Circle with rotating line: Locate section on a tangent with known velocity in the section

Question

I have a hard time phrasing this in the title but let me try to explain. You all probably know the demonstration graphics on the unit circle for trigonomic functions (look here for an example). Now I got an interesting task: Imagine a circle with a constantly spinning pointer that follows the tangent (as if a laser pointer were in the middle of the circle, rotating at a constant RPM and shining onto the tangent).
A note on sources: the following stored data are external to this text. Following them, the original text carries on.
When titanium(IV) oxide (space group P3121) (-0.5% strain applied along the [0001] axis) is calculated with GFN1-xTB (tight binding) (remark: doubtful), the hole effective mass (harmonic mean over directions) is 2.610 m_e. Measurements on unstrained TiO2 (anatase, I41/amd) find a hole mass of 0.8 m_e.
When WV3SeTe7 (space group Pm) (+1% biaxial strain in the (001) plane) is calculated with r2SCAN+rVV10, the distance from tellurium to the furthest atom in its first coordination sphere is 2.844 Å and the lattice strain Δd/d_0 of the (001) planes is -0.643 %.
We ran vdW-DF-C09 on ordered Zr0.5Ti0.5O2 (space group Cmmm) (biaxially strained by +1% in the (001) plane) (remark: doubtful) and found that its electron effective mass m* is 0.87 m_e.
We ran HSE06@PBE on Na2NbNO6 (space group R32) and found that its calculated energy band gap is 3.69 eV.
We ran PET-OMAD-S (machine-learned potential) on Pt2Mo-type VNi2 (space group Immm) (+2% strain along [100], no Poisson relaxation) and found that its wavenumber of the lowest-lying optical phonon at the Brillouin zone centre (negative if imaginary) is 179.3 cm⁻¹.
When Ge2BiSbTe5 (space group P1) (ordered, space group P1, 33% unlike pairs) is calculated with PBEsol, the E_f is -0.09 eV atom⁻¹.
When carborundum (space group Imm2) is calculated with PBEsol, the density is 3.149 g/cm3, the average nearest-neighbor distance is 1.804 Å, the a is 2.882 Å, the length of lattice vector b is 3.099 Å, the length of lattice vector c is 14.20 Å and the ⟨d⟩ from the C site to its 4 NNs is 1.814 Å. In the lab, SiC (mixed 4H and 6H, P63mc) shows a density of 3.21 g/cm³ (ceramic, sintered with 1.5 wt% C added, about 0.6 wt% O in powder).
When the vanadium tungsten molybdenum silicide VW2MoSi8 (space group Cmmm) is calculated with PBEsol, the density is 7.770 g/cm3, the average nearest-neighbor distance is 2.576 Å, the a is 4.501 Å, the length of lattice vector b is 7.810 Å, the length of lattice vector c is 8.990 Å and the ⟨d⟩ from the V site to its 10 NNs is 2.583 Å.
We ran SCAN on GePb3 (space group P-4m2) (pressurized to 2 GPa) and found that its average DOS within approximately ±0.2 eV of the Fermi level is 0.247 states/eV per atom.
We ran WC on intermetallic Cu2AuAl (space group F-43m) and found that its average DOS within approximately ±0.2 eV of the Fermi level is 0.262 states/eV per atom and its mean Fermi velocity ⟨v_F⟩ is 12.23 10⁵ m/s.
When intermetallic IrNiCu (space group P3m1) is calculated with PBE, the calculated energy band gap is 0.00 eV.
We ran PBE+D3(BJ) on ordered W0.25Mo0.75S2 (space group Imm2) (biaxially strained by -2% in the (010) plane) and found that its hole effective mass (harmonic mean over directions) is 0.793 m_e, its E(ε) − E(0) is 13.42 meV/atom and its average in-plane stress (tensile positive) is -6.207 GPa.
We ran PBEsol on the calcium titanium tin oxide Ca2TiSnO6 (space group Pmm2) (pressurized to 4 GPa) and found that its mean atomic volume is 12.2 Å^3/atom.
When the hafnium zirconium titanium nitride HfZrTiN3 (space group P3m1) is calculated with PET-OMat-S (machine-learned potential), the wavenumber of the lowest-lying optical phonon at the Brillouin zone centre (negative if imaginary) is 118.0 cm⁻¹.
We ran PBEsol on α-trimagnesium diantimonide (biaxially strained by -1% in the (11-20) plane) and found that its wavenumber of the lowest-lying optical phonon at the Brillouin zone centre (negative if imaginary) is 75.79 cm⁻¹.
We ran PBEsol on zirconium(III) nitride (space group P63/mmc) (same cell size and shape as NbN) and found that its average nearest-neighbor distance is 2.193 Å and its ⟨d⟩ from the Zr site to its 6 NNs is 2.193 Å.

Now I have three points with equal distance between each other somewhere on that tangent and I know the time it takes the beam from one point to the other ($(P_1)$ to $(P_2)$ and $(P_2)$ to $(P_3)$). I have to determine the radius of the circle and the offset of the points from the point where the tangent touches the circle. I tried to get the degrees the pointer turned during the measured times but I always get stuck trying to use the RPM afterwards to get from that information to the actual offset.

Answer 1

Assume for the moment that the radius is 1. Letting the angles be labelled as shown, the heights of $P_1, P_2, P_3$ are given by $\tan \theta, \tan(\theta + \alpha), \tan(\theta + \beta)$, respectively. The angles $\alpha, \beta$ are known from your RPM measurements, and we want to find $h = \tan \theta$. Now, the distance from $P_3$ to $P_2$ is the same as from $P_2$ to $P_1$, so

$$\tan(\theta + \beta) - \tan(\theta + \alpha) = \tan(\theta + \alpha) - \tan \theta$$ or $$\tan \theta + \tan(\theta + \beta) - 2\tan(\theta + \alpha) = 0$$ Applying the tangent sum of angles formula,

$$\tan \theta + \frac{\tan \theta + \tan \beta}{1 - \tan\theta\tan\beta}- 2\frac{\tan \theta + \tan \alpha}{1 - \tan\theta\tan\alpha} = 0$$ Substitute $h = \tan\theta, a = \tan\alpha, b = \tan\beta$ and simplify: $$h + \frac{h + b}{1 - hb}- 2\frac{h + a}{1 - ha} = 0\\h(1-ha)(1-hb) + (h + b)(1 - ha) - 2(h + a)(1-hb) = 0\\ abh^3 +(b-2a)h^2 +abh+(b-2a) = 0\\ (abh + b - 2a)(h^2+1) = 0\\ abh + b-2a = 0\\ h = \frac {2a-b}{ab}$$

The common distance from $P_1$ to $P_2$ and from $P_2$ to $P_3$ is $$\tan(\theta + \alpha) - \tan\theta = \frac{h + a}{1 - ha} - h = \frac{a(h^2 + 1)}{1-ha}$$

Now what happens if the radius $R$ is not $1$? Then the distances all scale accordingly:

• The height of $P_1$ above the tangent point is $Rh = R\frac{2a-b}{ab}$
• The common distance between the points is $R\frac{a(h^2 + 1)}{1-ha}$

If you know the common distance, and the angles $\alpha, \beta$, you can calculate $h, a, b$ as before, then divide the common distance by $\frac{a(h^2 + 1)}{1-ha}$ to find $R$.